#### Excerpted passage
##########

Focus Addition -- This is almost a great flaw. I like the story aspect, I like that magicians can get 'addicted' to their power, in a way. The -2 to drain per level, though, may be a bit too much. Without that, the flaw is probably too easy for the points, but with it it might be too much. It might have been better if it was more limited -- for instance, -2 to drain tests where a focus isn't used. As is, it very quickly eats in to the extra dice you get from a focus, so you come out better off to have avoided focii altogether. I feel flaws should be a tradeoff, not a complete negation.

Geas -- I'm glad these are back in the game. I think these are well done flaws, in that they add drawbacks for a magician, but at the same time add a good amount of story and character. There are some balance issues between types of Geas, though -- for instance, performing only magic your mentor spirit gives a bonus to is surely much more harsh than praying towards mecca once a day. The latter requires only that you are conscious (you won't be casting spells if you aren't) and know which direction mecca is! Heck, you don't even need that, just pray in every direction.

##########

Check each statement against the text on magicians' flaws and answer yes or no, quoting the words that decide it. (a) The writer dislikes the story aspect of Focus Addition. (b) The writer is pleased that Geas are in the game again. (c) The writer finds performing only magic your mentor spirit gives a bonus to harsher than praying towards mecca once a day.

#### Records provided
##########

Simulation summary

Task: estimate the HSE06-D3(BJ)//r²SCAN+rVV10 result for the reaction O-H* + HfCl4 → O-HfCl3* + HCl at a full inhibitor layer of butylamine (bound by BuNH2 + OH* → C4H10N* + H2O; 4.2 per nm²), less one molecule per cell, on amorphous HfO2 with 6.7 OH per 100 Å² of surface (1.19 nm² cell) (remark: not checked against measurements; one patch of a glass that a learned potential made).
Answer: reaction energy (from the separated reactants to the adsorbed products) -1.16 eV

Task: estimate the r²SCAN+rVV10 result for adsorbed Si2H6 on a fluorinated wz-ZnO (10-10) surface carrying 11.9 F atoms per nm² (coverage 0.75 per nm², reacted: split into SiH3 (on F) and SiH3 (on O), 1 Si-Si bond opened) (remark: not checked against measurements; electrons probably enter the slab's conduction band, so it's sensitive to the cell and method; the surface is metastable, as it has a lower form; other products may be lower).
Answer: reactive adsorption energy from the gas (negative if exothermic) -1.22 eV

Task: estimate the DFT-HSE06 result for the O-site N dopant in a-InGaZnO4 (at an O site originally bonded to Ga at 1.89 Å, Zn at 2.02 Å, In at 2.18 Å) (remark: a learned potential made the glass; not checked against measurements, and a related check on crystals missed; one site in one model).
Answer: transition level above valence band (+1/-1) 1.37 eV

Q: What does DFT-r2SCAN give for the 17 O atoms (those within 4 Å of the defect) at an O vacancy holding two H (charge 0; as two H on metals; the missing O was bonded to 3 In; nearest metals In at 1.9 Å, In at 2.1 Å, In at 2.1 Å, In at 3.7 Å and In at 3.7 Å) in amorphous In-Ga oxide (In:Ga = 3:1) (remark: not checked against measurements; a learned potential made the glass)?
A: The mean initial-state O 1s binding-energy shift (relative to the same atoms without the defect) is 0.07 eV.

Task: estimate the PBE0-D3(BJ) result for the gas-phase reaction SiCl3(NEt2) → SiHCl3 + EtN=CHMe (remark: not checked against measurements).
Answer: activation enthalpy at 298 K (one step) 274.4 kJ/mol and activation entropy at 298 K and 1 bar (one step) -1 J/(mol K)

Q: What does r²SCAN+rVV10 give for the reaction SnH2* + F* + SiH4(g) → SnH3* + SiH3F(g) at a top Sn atom (originally bonded to 5 O and 1 F) on rutile-structured SnO2(110) after surface fluorination to 9.3 F/nm² (1.29 nm² cell) (remark: not checked against measurements; a state may be metastable; sensitive to the slab's thickness)?
A: The reaction energy of the ligand's uptake is 1.10 eV.

Task: estimate the DFT-PBEsol result for Pb/Ta co-substituted rutile TiO2 (1 Pb and 2 Ta per 8 f.u., each replacing one Ti) (lowest arrangement found, stress-free, space group Cm, the ideal rutile cell's axes a ≤ b) (remark: the same calculation in PBEsol on the r2SCAN+rVV10 structure missed its lab check).
Answer: optical permittivity along a 5.45, optical permittivity along b 5.45 and optical permittivity along c 6.71

Q: What does transition-state theory on rev-vdW-DF2//r²SCAN+rVV10 give for the reaction MoO2Cl2 → MoO2Cl* + Cl* at a full inhibitor layer of (dimethylamino)trimethylsilane (bound by SiMe3(NMe2) → SiC5H14N* + ½ H2; 1.9 per nm²), less one molecule per cell, on bare (0001) face of ruthenium (1.57 nm² cell, gas at 10 Pa) (remark: not checked against measurements; an upper limit; with estimated vibrations)?
A: The log10 of the reaction probability per collision (400 °C) is 0.0.

Q: What does DFT (LDA) give for monoclinic P21/c HfO2 with 18.8% cation-site Cr doping and 4.69% of O sites vacant for charge compensation (stress-free, one quasi-random Hf26Cr6O61 cell) (remark: not checked against measurements; the gap is narrow, which makes responses unsure)?
A: The mean optical permittivity is 5.55.

Task: estimate the optB88-vdW//rev-vdW-DF2 result for the reaction HCOOH* → CHOH* + O* on Rh(211) precovered with 1.7 hfac per nm² (1.78 nm² cell, hfac: hexafluoroacetylacetonate) (remark: the same calculation in rev-vdW-DF2 missed its lab check on clean surfaces' barriers; the search may have missed a lower arrangement of the layer; the clean surface's cell may differ in width).
Answer: energy of the transition state less that on the clean surface, both relative to the gas 0.05 eV

Task: estimate the RPBE on r²SCAN+rVV10 geometries result for Y single atom on free-standing 1L 1T-PtSe2 with one V_Pt (remark: the same calculation in r2SCAN+rVV10 missed its lab check; the atom pulls one of the sheet's from its place; a much deeper state that heals the lattice may be missing; a lower state that displaces an atom of the sheet isn't counted).
Answer: binding energy (at its deepest site, against the free atom, positive if bound) 7.97 eV and energy relative to an adatom on the pristine sheet (at its deepest site) -4.43 eV

Task: estimate the LAK on r²SCAN geometries result for GaN (P63mc) with Zn on 2.78% of the Ga sites (1.2×10²¹ cm⁻³) (periodic array of neutral dopants, at the undoped r2SCAN lattice, no spin-orbit coupling) (remark: the same calculation in HSE06 missed its lab check).
Answer: optical effective mass along c (undoped host with as many holes in rigid bands) 1.47 m_e and optical effective mass perpendicular to c (undoped host with as many holes in rigid bands) 1.45 m_e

##########

#### Solved problem
(a) No: "I like the story aspect"
(b) Yes: "I'm glad these are back in the game."
(c) Yes: "performing only magic your mentor spirit gives a bonus to is surely much more harsh than praying towards mecca once a day"